It is with extreme sadness that we learn today, October 1, 2018, of the death of Charles Aznavour at age 94. All of La Francophonie, slated to meet at the 17th Summit of Heads of State and Government in Yerevan later this month, was getting ready to join him in the song “La Bohème,” in the land of his roots.
The Secretary General of La Francophonie had these words to honour the memory of this exceptional artist: "An Armenian of the world, Charles Aznavour has been one of the best ambassadors for the French language, for all of its values, and especially that of Liberty. Wherever we stand within the vast expanse of the French-speaking world, we love and will always love the man and his chansons, which will remain a treasure for humanity as a whole."
In the course of his career spanning over seven decades, Aznavour became one of the greatest singer-songwriters of the 20th century and, above all, one of the most brilliant performers and conveyors of French, a language he sang in every key, on every continent.
Born in Paris from Armenian refugees, Charles Aznavour loved to sing in various other languages, a way for him to pay tribute to the wealth of diversity around the world.

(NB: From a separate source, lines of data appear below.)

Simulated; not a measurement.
{"formula": "K2AgRhCl6", "space_group": "P-3m1", "property": "refractive index and optical absorption", "method": {"name": "r²SCAN+rVV10 by independent particles, moved to HSE06's gap, without excitons, local fields, phonons or spin–orbit coupling", "program": "dft", "known_error": "In our tests on 54 crystals with direct gaps over 1.2 eV, it missed the refractive index measured below the gap by 3% on average, while Abbe numbers were about a quarter too high, and absorption near the edge was often only half the measured."}, "notes": ["If this gap lies between the filled and the empty d levels of Rh, excitations within that shell can absorb light far below it.", "The onsets share the error of HSE06's gap. In our tests on 13 compounds of Ru, Rh or Os without moments, to which it gave under 2.3 eV, HSE06's gap was always wider than the measured one, by 0.35 eV on average.", "The remaining notes are on the crystal's structure and ground state.", "r²SCAN+rVV10 puts Cu's and Ag's filled d levels too high, so such a compound's gap is typically 1 to 2 eV too narrow, and can close."], "structure": {"cell": {"a": 6.8, "c": 6.552}, "sites": [["K", "2d", "1/3", "2/3", 0.3185], ["Ag", "1a", 0, 0, 0], ["Rh", "1b", 0, 0, 0.5], ["Cl", "6i", 0.1634, 0.8366, 0.7081]], "relaxed_in": "r²SCAN+rVV10", "starting_structure": "a calculated one, made by putting other elements into a structure from the Materials Project or the Crystallography Open Database and relaxing it with the learned potential PET-OMat"}, "values": {"refractive_index_at_long_wavelengths": 1.84, "electronic_permittivity": 3.39, "refractive_index_at_589_nm": 1.9, "refractive_index_at_589_nm_by_polarisation": {"across c": 1.89, "along c": 1.92}, "birefringence_at_long_wavelengths": 0.03, "birefringence_at_589_nm": 0.032, "abbe_number": 19, "onset_of_direct_absorption_at_1_per_μm_eV": 3.12, "onset_above_band_gap_eV": 0.29, "onset_of_direct_absorption_at_10_per_μm_eV": 4.42, "direct_absorption_at_589_nm_per_μm": 0, "efficiency_of_an_ideal_solar_cell_0.5_μm_thick_by_direct_absorption_percent": 3.3}, "ground_state": {"method": "r²SCAN+rVV10", "program": "dft", "energy_above_hull_meV_per_atom": 29, "magnetic_order": "none"}, "notes_on_the_results": {"notes": ["Every transition is moved up by 1.25 eV, which makes the least direct gap 2.92 eV, as in HSE06. The band gap in HSE06 is 2.83 eV, and without phonons nothing is absorbed between the two.", "The transition across r²SCAN+rVV10's least direct gap, at M, is forbidden or nearly so: its Kane energy 2|p|²/m is under 0.01 eV. No transition at that point up to 3.0 eV higher has a mean Kane energy of 1 eV.", "Some polarisation reaches 1 per μm at 3.10 eV, and at 3.37 eV all of them do, a spread of 0.27 eV. By axis, it is first reached at 3.10 eV across c and 3.37 eV along c.", "Up to 10 eV, the mean ε₂, smoothed by 0.1 eV, has peaks of 0.61 at 3.7 eV, 3.5 at 5.5 eV and 3.7 at 6.9 eV.", "Sunlight (AM1.5G) offers 2.9 mA/cm² above the band gap of 2.83 eV, of which a film 500 nm thick on a mirror, with no reflection at its front, absorbs 1.4 by direct transitions. With only the radiative loss of a perfect absorber with that gap, a film's efficiency would be 3.3%."]}, "run_times": {"this_property": ["HSE06 single point (10 atoms, 48 k-points): 37 s on 16 vCPUs (AMD EPYC).", "r²SCAN+rVV10 single point with independent-particle optics (10 atoms, 80 k-points, 101 bands, k·p interpolation between the k-points): 29 s on 4 vCPUs (AMD EPYC).", "r²SCAN+rVV10 single point with independent-particle optics (10 atoms, 80 k-points, 1 k-point for the optics, 24 empty bands): 18 s on 4 vCPUs (AMD EPYC).", "Together these used 13 vCPU-minutes."]}}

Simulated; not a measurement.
{"formula": "Ag2CdSnSe4", "space_group": "I-42m", "property": "second-order optical susceptibility", "method": {"name": "r²SCAN perturbation theory to third order, for the electrons at low frequency with the ions held, on the structure from r²SCAN+rVV10", "program": "The DFT code, with our own scripts for the figures over directions", "known_error": "The error of these figures isn't known, since our tests against measurement counted no such run."}, "notes": ["The response has local fields but no excitons, and keeps r²SCAN's own gap, which is about 0.2 eV on its k-mesh, though a mesh can miss the band edges.", "A direction in square brackets is a lattice vector's.", "If spin–orbit coupling, which this response leaves out, makes the real gap narrower than r²SCAN's is without it, the electrons' response is probably larger, and if it closes or inverts the gap these values don't hold.", "The remaining notes are on the crystal's structure and ground state.", "The ground state's two gaps alone don't show whether spin–orbit coupling has inverted the bands.", "r²SCAN+rVV10 puts Cu's and Ag's filled d levels too high, so such a compound's gap is typically 0.6 to 1.1 eV too narrow, and can close."], "caution": "Some of these results are doubtful; see the notes after them.", "values": {"powder_d_pm_per_V": null, "largest_d_with_pump_and_harmonic_polarised_alike_pm_per_V": null}, "structure": {"cell": {"a": 5.971, "c": 12.358}, "sites": [["Ag", "4d", 0, 0.5, 0.25], ["Cd", "2a", 0, 0, 0], ["Sn", "2b", 0, 0, 0.5], ["Se", "8i", 0.2422, 0.2422, 0.376]], "relaxed_in": "r²SCAN+rVV10", "starting_structure": "a calculated one from the Open Quantum Materials Database"}, "ground_state": {"method": "r²SCAN+rVV10", "program": "dft", "energy_above_hull_meV_per_atom": 14, "magnetic_order": "none"}, "notes_on_the_results": {"notes": ["This run failed a check, so its figures are only in these notes, as calculated, and aren't given as values. In r²SCAN+rVV10 the gap is only 0.14 eV, under our limit of 0.3 eV, below which a response of third order may be far off. In r²SCAN+rVV10 the least direct gap is only 0.14 eV, under our limit of 0.7 eV, below which a response of third order depends strongly on the gap, and may not be converged.", "d = χ⁽²⁾/2 in pm/V, with x, y and z along a, b and c: d₁₄ = +28.0, and symmetry gives the rest.", "Kurtz and Perry's root mean square over orientations, as for a powder, is 23.7 pm/V. With the pump and its harmonic polarised alike, d reaches 32.3 pm/V, along [221].", "The electrons' refractive index at low frequency is 3.194 for light polarised across c and 3.096 along it. Miller's ratio, the powder's d over the cube of the mean susceptibility of 9.00, is 0.032 pm/V. The run bounds its own numerical error at 0.20 pm/V in an entry of d.", "The remaining notes are on the crystal's structure and ground state.", "Learned potentials relaxed some other structures of this formula and put them higher, and DFT didn't calculate them, so one may still be lower."]}, "run_times": {"this_property": ["r²SCAN DFPT Raman tensors and χ⁽²⁾ with their ground state (8 atoms, 4×4×4 k-mesh, 8×8×8 k-mesh for the density and further k-points of its own for the field's response): 18 min on 16 vCPUs (AMD EPYC)."]}}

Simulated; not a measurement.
{"formula": "CrCo4Al5", "space_group": "P4/mmm", "property": "altermagnetism and spin splitting", "method": {"name": "r²SCAN", "program": "dft", "known_error": "Its classing of a given order agreed with a second analysis for all 137 antiferromagnets in our tests, so it is as sure as the calculated order and structure."}, "notes": ["The remaining notes are on the crystal's structure and ground state.", "r²SCAN puts the magnetic metals Cr, Fe and Co too low in energy beside many of their compounds, so one that has been made can seem unstable, most of all where that element is among its competing phases.", "r²SCAN can give a metal moments that are too large, or that the real one lacks, and can choose the wrong order."], "structure": {"cell": {"a": 2.802, "c": 15.37}, "sites": [["Cr", "1a", 0, 0, 0], ["Co", "2g", 0, 0, 0.2161], ["Co", "2g", 0, 0, 0.4058], ["Al", "1d", 0.5, 0.5, 0.5], ["Al", "2h", 0.5, 0.5, 0.1225], ["Al", "2h", 0.5, 0.5, 0.3114]], "relaxed_in": "r²SCAN", "starting_structure": "a calculated one from the Alexandria database"}, "values": {"is_altermagnet": false, "largest_spin_moment_within_a_sphere_μB": 3.22}, "ground_state": {"method": "r²SCAN", "program": "dft", "energy_above_hull_meV_per_atom": 23, "magnetic_order": "antiferromagnetic"}, "notes_on_the_results": {"notes": ["In the calculated order, spins are opposed in all of the Co1–Co1 pairs at 2.80 Å and in all of the Co2–Co2 pairs at 2.80 Å. An element's sites are numbered as they come in the structure. The real crystal's pattern can be another.", "It isn't an altermagnet, since a translation takes one spin's atoms to the other's, which makes the two spins' bands the same at every k-point. None of the orders that were searched is one."]}}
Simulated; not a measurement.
{"formula": "YPd2CuAl4", "space_group": "R-3m", "property": "plasma frequency and Fermi velocity", "method": {"name": "r²SCAN", "program": "The DFT code and BoltzTraP2 26.3.1", "known_error": "In our tests on 28 metals, its plasma frequencies missed the measured ones by 13% in the median and were mostly too high, most of all in the magnets Fe and FeSn, at 1.7 and 2.6 times the measured."}, "notes": ["BoltzTraP2 interpolated the bands from 512 irreducible k-points. The sums over the Fermi surface are at 300 K, without spin–orbit coupling. The plasma frequency is Drude's, unscreened. All electrons are taken to have one mean free path λ, which isn't calculated. Correlations that make electrons heavier are left out."], "structure": {"cell": {"a": 4.227, "c": 25.934}, "sites": [["Y", "3a", 0, 0, 0], ["Pd", "6c", 0, 0, 0.2375], ["Cu", "3b", 0, 0, 0.5], ["Al", "6c", 0, 0, 0.1329], ["Al", "6c", 0, 0, 0.4047]], "relaxed_in": "r²SCAN", "starting_structure": "a calculated one from the Alexandria database"}, "values": {"plasma_frequency_eV": 5.24, "rms_fermi_velocity_1e5_m_per_s": 7.31, "resistivity_times_mean_free_path_1e-16_ohm_m2": 13.8, "lowest_plasma_frequency_eV": 3.29, "highest_plasma_frequency_eV": 5.99, "resistivity_times_mean_free_path_along_best_axis_1e-16_ohm_m2": 10.9, "resistivity_times_mean_free_path_along_worst_axis_1e-16_ohm_m2": 28.5}, "ground_state": {"method": "r²SCAN", "program": "dft", "energy_above_hull_meV_per_atom": 115, "magnetic_order": "none"}, "notes_on_the_results": {"notes": ["The plasma frequency is 5.99 eV in the ab plane and 3.29 along c, with a root mean square of 5.24. On their own k-mesh, these sums have 0.33 states per eV and atom at the Fermi level.", "The resistivity times λ is 10.9 × 10⁻¹⁶ Ω m² in the ab plane and 28.5 along c, with a harmonic mean of 13.8."]}, "run_times": {"this_property": ["r²SCAN single point with band energies (8 atoms, 392 k-points, bands at 80 k-points): 11 s on 4 vCPUs (AMD EPYC).", "r²SCAN single point with band energies, 4 runs (8 atoms, 392 k-points): from 8 s (bands at 512 k-points) to 10 s (bands at 320 k-points) on 16 vCPUs (AMD EPYC), summing to 37 s.", "BoltzTraP2, band interpolation and Boltzmann transport, 3 runs (8 atoms, 6 bands): from 10 s (169 irreducible k-points) to 13 s (80 irreducible k-points) on 4 vCPUs (AMD EPYC), summing to 33 s.", "Together these used 13 vCPU-minutes."]}}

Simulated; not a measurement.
{"formula": "BeSe", "space_group": "F-43m", "property": "effective masses", "method": {"name": "r²SCAN without spin–orbit coupling or phonons, as the bare bands' conductivity masses, averaged over each edge's carriers at 300 K", "program": "The DFT code and BoltzTraP2 26.3.1", "known_error": "In our tests against HSE06 with spin–orbit coupling, r²SCAN's mean masses were 8% off for the electrons of 12 semiconductors and 13% off for the holes of nine, which were mostly too light."}, "notes": ["The distance to the next band is the least at one k-point, among the states within 0.1 eV of the edge.", "Spin–orbit coupling splits a degenerate valence top, and in our tests on nine cubic crystals made the holes' density-of-states mass 1.8 times lighter.", "The remaining notes are on the crystal's structure and ground state.", "The gap in r²SCAN is typically 20 to 30% too narrow, by our tests."], "values": {"electron_mass_mₑ": 0.36, "electron_density_of_states_mass_mₑ": 0.82, "effective_density_of_conduction_states_at_300_K_per_cm3": 1.9e+19, "conduction_bottom_at": "X", "distance_to_the_next_conduction_band_eV": 1.54, "hole_mass_mₑ": 0.56, "hole_density_of_states_mass_mₑ": 1.9, "effective_density_of_valence_states_at_300_K_per_cm3": 6.5e+19, "valence_top_at": "Γ", "distance_to_the_next_valence_band_eV": 0.0}, "structure": {"cell": {"a": 5.163}, "sites": [["Be", "4a", 0, 0, 0], ["Se", "4c", 0.25, 0.25, 0.25]], "relaxed_in": "r²SCAN", "starting_structure": "a calculated one from the Materials Project"}, "ground_state": {"method": "r²SCAN", "program": "dft", "energy_above_hull_meV_per_atom": 0, "magnetic_order": "none"}, "notes_on_the_results": {"notes": ["Three bands meet at the valence top."]}, "run_times": {"this_property": ["r²SCAN single point with band energies, 6 runs (2 atoms, 7×7×7 k-mesh): from 2 s (bands at 56 k-points) to 6 s (bands at 320 k-points) on 4 vCPUs (AMD EPYC), summing to 25 s.", "BoltzTraP2, band interpolation and Boltzmann transport (2 atoms, 4 bands, 570 irreducible k-points): 55 s on 4 vCPUs (AMD EPYC).", "Together these used 5.3 vCPU-minutes."]}}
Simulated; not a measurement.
{"formula": "LaAg", "space_group": "Pm-3m", "property": "the elastic constants, and the bulk, shear and Young's moduli", "method": {"name": "small strains, starting from the crystal as relaxed in optB88-vdW", "program": "VASP 6.6.1", "run_in": "optB88-vdW", "as_run": ["VASP strained the relaxed crystal, in optB88-vdW."], "in_general": "The cell is strained slightly along each independent direction, its atoms are relaxed, and the elastic constants are read from the stresses, in the ground state's own method and magnetic order. The moduli are Hill's means for a dense polycrystal at 0 K. They say how a perfect crystal gives at first, and nothing of when it yields or breaks. Our DFT code, VASP or ABINIT gives the forces and stresses, and our own scripts fit the constants to them. Outside our DFT code they also relax the atoms, and they correct VASP's stress for its cutoff."}, "notes": ["VASP strained the relaxed crystal, in optB88-vdW."], "values": {"bulk_modulus_in_GPa": 55, "shear_modulus_in_GPa": 16, "Young's_modulus_in_GPa": 43}, "structure": {"cell": {"a": 3.808}, "sites": [["La", "1a", 0, 0, 0], ["Ag", "1b", 0.5, 0.5, 0.5]], "relaxed_in": "optB88-vdW", "starting_structure": "a calculated one from the Materials Project"}, "notes_on_the_results": {"notes": ["Elastic constants in GPa (atoms relaxed under strains of about 2%): C₁₁ = 67.1, C₁₂ = 49.1, C₄₄ = 22.5.", "A polycrystal, by Hill's mean: bulk modulus 55.1 GPa, shear modulus 15.6 GPa, Young's modulus 42.7 GPa, Poisson's ratio 0.37."]}, "run_times": {"this_calculation": ["The learned potential PET-OMat, finite-difference Hessian to precondition DFT's relaxation, 2 runs (2 atoms): 1 s each on 4 vCPUs (Intel Xeon).", "VASP, optB88-vdW relaxation in a fixed cell for the elastic constants, 2 runs (2 atoms, 22×22×22 k-mesh, 1 step): 4.8 to 7.0 min each on 16 vCPUs (AMD EPYC).", "Together these used 3.2 vCPU-hours."]}}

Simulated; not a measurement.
{"formula": "K2Zn2MnS4", "space_group": "C2/m", "property": "band gap", "method": {"name": "HSE06, without phonons or spin–orbit coupling", "program": "dft", "known_error": "In our tests on eight chalcogenides of divalent manganese, HSE06 missed the measured gap by 0.3 eV on average, and was about 1 eV too narrow in the one oxide."}, "notes": ["Whether the gap is direct is judged in the zone of the magnetic cell, which is twice as large as the crystal's primitive cell and folds its bands.", "Excitations within a partly filled d shell can absorb light far below this gap.", "The remaining notes are on the crystal's structure and ground state.", "r²SCAN can choose the wrong magnetic order, or give one to a crystal that really has none."], "values": {"band_gap_eV": 2.67, "gap_type": "direct", "least_direct_gap_eV": 2.67}, "structure": {"cell": {"a": 15.022, "b": 3.807, "c": 7.348, "beta": 108.2}, "sites": [["K", "4i", 0.1232, 0, 0.537], ["Zn", "4i", 0.3297, 0, 0.0141], ["Mn", "2a", 0, 0, 0], ["S", "4i", 0.211, 0, 0.1828], ["S", "4i", 0.4789, 0, 0.2188]], "relaxed_in": "r²SCAN", "starting_structure": "a calculated one from the Alexandria database"}, "ground_state": {"method": "r²SCAN", "program": "dft", "energy_above_hull_meV_per_atom": 40, "band_gap_eV": 1.86, "magnetic_order": "antiferromagnetic"}, "run_times": {"this_property": ["HSE06 single point with band energies (18 atoms, 24 k-points, bands at 1 k-point, spin-polarised): 53 s on 16 vCPUs (Intel Xeon)."]}}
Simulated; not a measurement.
{"formula": "TmCd", "space_group": "Pm-3m", "property": "the elastic constants, and the bulk, shear and Young's moduli, in HSE06", "method": {"name": "small strains in HSE06, starting from the crystal as relaxed in HSE06", "program": "dft", "run_in": "HSE06", "as_run": ["The DFT code strained the relaxed crystal in HSE06. Its stresses are corrected for a coarse k-mesh by runs of r²SCAN. r²SCAN has next to no gap there, so that correction is rough."], "in_general": "The crystal is relaxed in HSE06, with D3 dispersion if its ground state is in HSE06+D3 or has layers, chains or molecules, and strained slightly along each independent direction, in its magnetic order. Each cell's atoms are relaxed on a coarse k-mesh, and r²SCAN's change of stress on a fine one corrects for that, except in magnetic, correlated or nearly gapless insulators. The moduli are Hill's means at 0 K. The DFT code relaxes the crystal and each strained cell's atoms, and gives the stresses. Our own scripts combine them and fit the constants.", "caveats": ["Those differ slightly, which adds to the error of any difference between the runs, and can by itself fail a check.", "Our PAW files hold the 4f electrons of Tm in the core, as those of a trivalent ion, so its 4f moments and levels are left out unless a method treats that shell by name."]}, "caution": "Some of these results are doubtful; see the notes after them.", "values": {"bulk_modulus_in_HSE06_in_GPa": 63, "shear_modulus_in_HSE06_in_GPa": 34, "Young's_modulus_in_HSE06_in_GPa": 86}, "structure": {"cell": {"a": 3.69}, "sites": [["Tm", "1a", 0, 0, 0], ["Cd", "1b", 0.5, 0.5, 0.5]], "relaxed_in": "HSE06", "starting_structure": "a measured one from the Crystallography Open Database"}, "notes_on_the_results": {"notes": ["The DFT code strained the relaxed crystal in HSE06. Its stresses are corrected for a coarse k-mesh by runs of r²SCAN. r²SCAN has next to no gap there, so that correction is rough.", "Elastic constants in GPa (atoms relaxed under strains of about 2%): C₁₁ = 85.9, C₁₂ = 51.2, C₄₄ = 53.3.", "A polycrystal, by Hill's mean: bulk modulus 62.8 GPa, shear modulus 34.0 GPa, Young's modulus 86.5 GPa, Poisson's ratio 0.27.", "With 1,372 k-points on the coarse mesh in place of 864, the bulk and shear moduli are 62.8 and 34.0 GPa, and single strains' stiffnesses move by up to 1%.", "Held at the hybrid's lattice and not its own, and with its atoms relaxed, r²SCAN gives a bulk modulus of 61.4 GPa and a shear modulus of 31.4 GPa."], "on_the_method": {"caveats": ["With 1,372 k-points on the coarse mesh in place of 864, the bulk and shear moduli are 62.8 and 34.0 GPa, and single strains' stiffnesses move by up to 1%."]}}, "run_times": {"this_calculation": ["r²SCAN relaxation in a fixed cell for the elastic constants (2 atoms, 22×22×22 k-mesh, 1 step): 17 s on 4 vCPUs (Intel Xeon).", "r²SCAN relaxation in a fixed cell for the elastic constants, 2 runs (2 atoms, 22×22×22 k-mesh, 1 step): 10 to 15 s each on 16 vCPUs (AMD EPYC).", "HSE06 relaxation in a fixed cell for the elastic constants, 2 runs (2 atoms, 864 k-points, 1 step): 49 to 95 s each on 16 vCPUs (AMD EPYC).", "r²SCAN single point for the elastic constants, 4 runs (2 atoms): from 13 s (864 k-points) to 17 s (1,372 k-points) on 4 vCPUs (Intel Xeon), summing to 60 s.", "r²SCAN single point for the elastic constants, 2 runs (2 atoms, 22×22×22 k-mesh): 57 s each on 4 vCPUs (Intel Xeon).", "HSE06 single point for the elastic constants, 2 runs (2 atoms, 1,372 k-points): 87 s to 3.6 min each on 16 vCPUs.", "Together these used 2.3 vCPU-hours."]}}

"Wherever he stood, Charles Aznavour felt right at home, and that was because of his language, and of his profound humanism, especially. When the 2010 earthquake hit Haiti, he joined the relief efforts in a spirit of deep solidarity. Aznavour also extended his roots all the way to the province of Québec. I still remember with great emotion the day, on July 5, 2008, when as Governor General of Canada I presented him with the insignia of an Officer of the Order of Canada, a country he loved for its openness, its spaciousness and its people. It made us both very happy," said Michaëlle Jean, who extends her deepest sympathy to his family and loved ones.